- **TASK INSTRUCTIONS**:
Using the basement flooring discussion, answer these short questions.
(a) What thicknesses of EPS foam and plywood were used in the portion of the basement already finished?
(b) Which article, besides Green Basement Renovation, also profiles the same job?
(c) Where is Fred Zheng's house located?

I'm working on a project where we're needing to match an existing floor height. We're dealing with an existing basement in Climate Zone 6. A portion of the basement has already been finished using 1.5" EPS foam and 3/4" plywood. I'm considering using XPS or EPS foam at the same thickness so all of the floor heights match up. I'm comparing prices but I'm unsure of the appropriate density of either material. Does it matter much if we're covering it with 3/4"plywood + flooring anyway?
The EPS seems cheaper, but it won't accept tape as well as XPS for sealing all the seams. Any suggestions?


9.
Mon, 04/14/2014 - 10:30

Response to Mark Fredericks
by Martin Holladay, GBA Advisor

Helpful? 1

Mark,
The short answer is that ordinary EPS has sufficient density and compressive strength to work in this application.

To read about a successful use of EPS for this type of job, see Green Basement Renovation.

The same job is also profiled in this article: The Stay-Dry, No-Mold Finished Basement.


10.
Tue, 04/15/2014 - 14:24

best alternative without using rigid foam on the floor
by Fred Zheng

Helpful? 0

I have a 7yr old house at West Chester, PA, with concrete slab in my unfinished walk-out basement. I don't know whether the builder had put rigid foam under the slab. I am in the planning stage of having the basement finished. What is the best alternative to provide a subfloor for either carpet or laminates without using rigid foam? Any thick subfloor may require redo the stairs for meeting the code. Thanks.


11.
Tue, 04/15/2014 - 14:48

Response to Fred Zheng
by Martin Holladay, GBA Advisor

Helpful? 0

Fred,
The correct way to insulate a concrete slab is with rigid foam. If you don't want to use rigid foam, that means that you want to do it the wrong way.

- **EXERCISE DATA**:
| crystal | space group | case | theory | ionisation energy [eV] |
|---|---|---|---|---|
| orthorhombic ZnSiN2(010) slab | Pna21, No. 33 | from the bulk band edges | ML-hybrid DFT (HSE06) | 7.10 |
| tetragonal Sr3TiO5(100) slab | I4/mcm, No. 140 | from the bulk band edges | ML-hybrid DFT (HSE06) | 3.21 |
| Sc2(UO4)3 | R-3c | (0001) surface, from the bulk band edges | ML-hybrid DFT (HSE06) | 8.87 |
| Ac4N2S3 | Pnnm | (101) surface, from the bulk band edges | ML-DFT (r2SCAN) | 4.22 |
| monoclinic BaSnP2O7(100) slab | P21, No. 4 | from the bulk band edges | ML-r²SCAN+U | 6.24 |
| AlMoF6 | Fm-3m | (110) surface, from the bulk band edges | ML-hybrid DFT (HSE06) | 8.72 |
| triclinic Ba2GdGaS5(001) slab | P-1, No. 2 | from the bulk band edges | ML-DFT (r2SCAN) | 5.20 |
| rhombohedral SrMnO3(10-11) slab | R-3m, No. 166 | from the bulk band edges | ML-hybrid DFT (HSE06) | 5.61 |
| rhombohedral RbNaMo2O4(01-12) slab | R-3m, No. 166 | from the bulk band edges | ML-r²SCAN+U | 2.96 |
| KGaTe2 | I4/mcm | (100) surface, from the bulk band edges | ML-r²SCAN+rVV10 | 5.52 |
| rhombohedral Ag3NSO3(0001) slab | R3c, No. 161 | from the bulk band edges | ML-DFT (r2SCAN) | 5.87 |
| tetragonal CdAu2SiS4(001) slab | P-4, No. 81 | from the bulk band edges | ML-hybrid DFT (HSE06) | 6.35 |
| LiBaP | P42/mmc | (001) surface, from the bulk band edges | ML-DFT (r2SCAN) | 1.84 |
| tetragonal BaAg2GeS4(110) slab | I-42m, No. 121 | from the bulk band edges | ML-hybrid DFT (HSE06) | 4.55 |
| triclinic Ba7SrSn8O16(112) slab | P1, No. 1 | from the bulk band edges | ML-hybrid DFT (HSE06) | 3.87 |
| scheelite-type RbIO4(103) slab | - | from the bulk band edges | ML-hybrid DFT (HSE06) | 9.04 |
| SrTa4SO14 | I41/amd | (110) surface, from the bulk band edges | ML-hybrid DFT (HSE06) | 8.59 |
| monoclinic La11Y5O24(20-1) slab | C2, No. 5 | from the bulk band edges | ML-hybrid DFT (HSE06) | 5.99 |
| tetragonal BeZnGaAgS4(001) slab | I-42m, No. 121 | from the bulk band edges | ML-hybrid DFT (HSE06) | 6.07 |
| triclinic CaAl2Si2O8(001) slab | P-1, No. 2 | from the bulk band edges | ML-DFT (r2SCAN) | 8.00 |
| orthorhombic CHNaN2(011) slab | P212121, No. 19 | from the bulk band edges | ML-hybrid DFT (HSE06) | 6.05 |
| Ag2MnSiS4 | Pmn21 | (120) surface, from the bulk band edges | ML-hybrid DFT (HSE06) | 6.22 |
| orthorhombic GeO2(110) slab | Pbcn, No. 60 | from the bulk band edges | ML-hybrid DFT (HSE06) | 9.40 |
| CaSiO3 | P-1 | (010) surface, from the bulk band edges | ML-hybrid DFT (HSE06) | 6.80 |
| orthorhombic ordered K0.75Li0.25Si(101) slab | Pnma, No. 62 | from the bulk band edges | ML-DFT (r2SCAN) | 2.83 |
| monoclinic AgSCP(11-1) slab | C2/c, No. 15 | from the bulk band edges | ML-hybrid DFT (HSE06) | 5.78 |
| tetragonal In2CaSe4(101) slab | I-42m, No. 121 | from the bulk band edges | ML-r²SCAN+rVV10 | 6.13 |
| monoclinic Ag2TeOS2(010) slab | Cc, No. 9 | from the bulk band edges | ML-r²SCAN+rVV10 | 5.84 |
| triclinic C12H19NOZn(1-11) slab | P-1, No. 2 | from the bulk band edges | ML-r²SCAN+rVV10 | 5.15 |
| orthorhombic RbInTe(100) slab | Pnma, No. 62 | from the bulk band edges | ML-hybrid DFT (HSE06) | 3.15 |
| tetragonal Ba2GeS4(101) slab | I4/mmm, No. 139 | from the bulk band edges | ML-r²SCAN+rVV10 | 4.99 |
| orthorhombic BaCa2CuO4(001) slab | Cmcm, No. 63 | from the bulk band edges | ML-DFT (r2SCAN) | 3.48 |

- **TASK ANSWER**:
(a) 1.5" EPS foam and 3/4" plywood.
(b) The Stay-Dry, No-Mold Finished Basement.
(c) West Chester, PA.